Each is nuanced in its own wireless-provider way, and here we endeavor to lay out everything you need to know about AT&T Next.

AT&T Next has some good, and it has some ugly. The payment structure may infuriate some while the allure of the having a new device in hand every year will entice others.

Read on to get the Next lowdown.

What is AT&T Next?

Next is AT&T's early upgrade program. It lets customers purchase newer smartphones and tablets without having to wait until they're eligible for an upgrade or having to pay an early upgrade fee (ETF).

It was announced mere days after T-Mobile unveiled its early upgrade program, called Jump. Next went into effect July 26.

Next lets customers purchase a smartphone or tablet over the course of 20 months by paying monthly installments that roughly add up to the value of the device. However after 12 months, a Next customer can trade in their device for a new, eligible device. Monthly installments for the old device are waived and a new set of payments start over for the next phone or tablet.

How does Next work?

Next customers must agree to a 20-month, 0% APR installment agreement as well as a wireless agreement, which means voice/data since it Next covers smartphones and tablets.

At sign up, a Next customer can buy a new device without having to pay activation fee or the $36 upgrade fee associated a standard upgrade. There's no financing fee either, and Next participants are only on the hook for taxes upfront.

A call to an AT&T store revealed that for an iPhone 5S, a customer who signs up for Next can expect to walk out of the store after paying $60 in tax for a 16GB phone. Under a standard agreement, a customer would have to pay about $260 (subsidized cost, etc.) in-store for the same device.

On contract prices
These upfront prices...

A retail source of ours explained that if you sign up for a new phone at an authorized AT&T retailer (essentially a franchise store), your new phone will be mailed to you, a process that can take anywhere from 24 hours to three to five business days. AT&T wants to keep its inventory secure, which is why it won't let you walk out with a phone or tablet after only paying tax.

Our source said that if you buy your Next phone at a corporate store, you can leave with with phone in hand.

With the new phone, a monthly installment fee is attached to a customer's regular bill. AT&T has a full run down of monthly installment prices for smartphones here and tablets here.

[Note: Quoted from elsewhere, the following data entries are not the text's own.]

{"formula": "Sn2PbSi", "sg": "P3m1", "xc": "PET-MAD-S 1.6 (machine-learned potential)", "elastic constant C44 [GPa]": 15.55, "Poisson's ratio (Hill average)": 0.319, "longitudinal speed of sound in a polycrystal [km/s]": 3.347, "transverse speed of sound in a polycrystal [km/s]": 1.726, "elastic Debye temperature [K]": 180.0}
First-principles data

| Crystal | Symmetry | Functional | Enthalpy of formation [eV atom⁻¹] |
|---|---|---|---|
| monoclinic As3Te2S2 | C2/m | PET-MAD-S 1.6 (machine-learned potential) | 0.09 |
| tetragonal Au5Ag4 | I4/mmm | r2SCAN | -0.06 |
| Ba4CuAuSb2 | P4/mmm | HSE06 | -0.87 |
| triclinic ScNb2O6 | P-1 | PBEsol | -2.98 |
| monoclinic VCrB2 | Cm | r2SCAN | -0.65 |
| orthorhombic La4RhAg3 | Pmm2 | BEEF-vdW | -0.39 |
| hexagonal AuS | P6_3/mmc | RPA@r2SCAN | 0.33 |
| orthorhombic Ba2BiTaO6 | Amm2 | MACE-MPA-0+D3(BJ) (machine-learned potential) | -2.68 |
DFT results

According to a mean-field microkinetic model on rev-vdW-DF2 (worse than guessing on published processes), thermal ALD of ruthenium films on the (0001) surface of ruthenium by successive exposures to [Ru(η4-C4H6)(η6-C6H5Et)], NH3 and H2 (doses: 10 Pa for 2 s then 100 Pa for 10 s then 100 Pa for 10 s, with 5 s purges, PhEt: ethylbenzene) (remark: this model missed its lab check; the precursor already loosens a ligand as it lands; the model has no sink for the precursor's carbon, so any that stays limits growth; no growth of Ru, with solid C favoured; that may be false, as this functional puts deposition too far uphill) has a net GPC (Ru, 200 °C) of 0.00 atoms/nm².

However, for example, an iPhone 5C would cost $22/month, a Galaxy Note 3 $14/month, an iPad Air $31.50/month and a Galaxy Note 8.0 $25/month.

After 12 months, a customer can opt to upgrade their device. But for the early upgrade to work, AT&T requires a trade-in with the customer's current phone or tablet in "good and functional condition." Accounts must be in good standing, i.e. you've consistently paid your monthly bills on time and aren't in the hole.

Next price
... vs these monthly prices

AT&T Next also offers the option to keep a phone after all of 20 monthly installments have been paid. The phone belongs to the customer, though they'll still have to pay for a service agreement.

If someone wants to jump the Next ship and cancel, they are required to pay off the device per the 20-month agreement. Once the device is paid off, the phone belongs to the customer.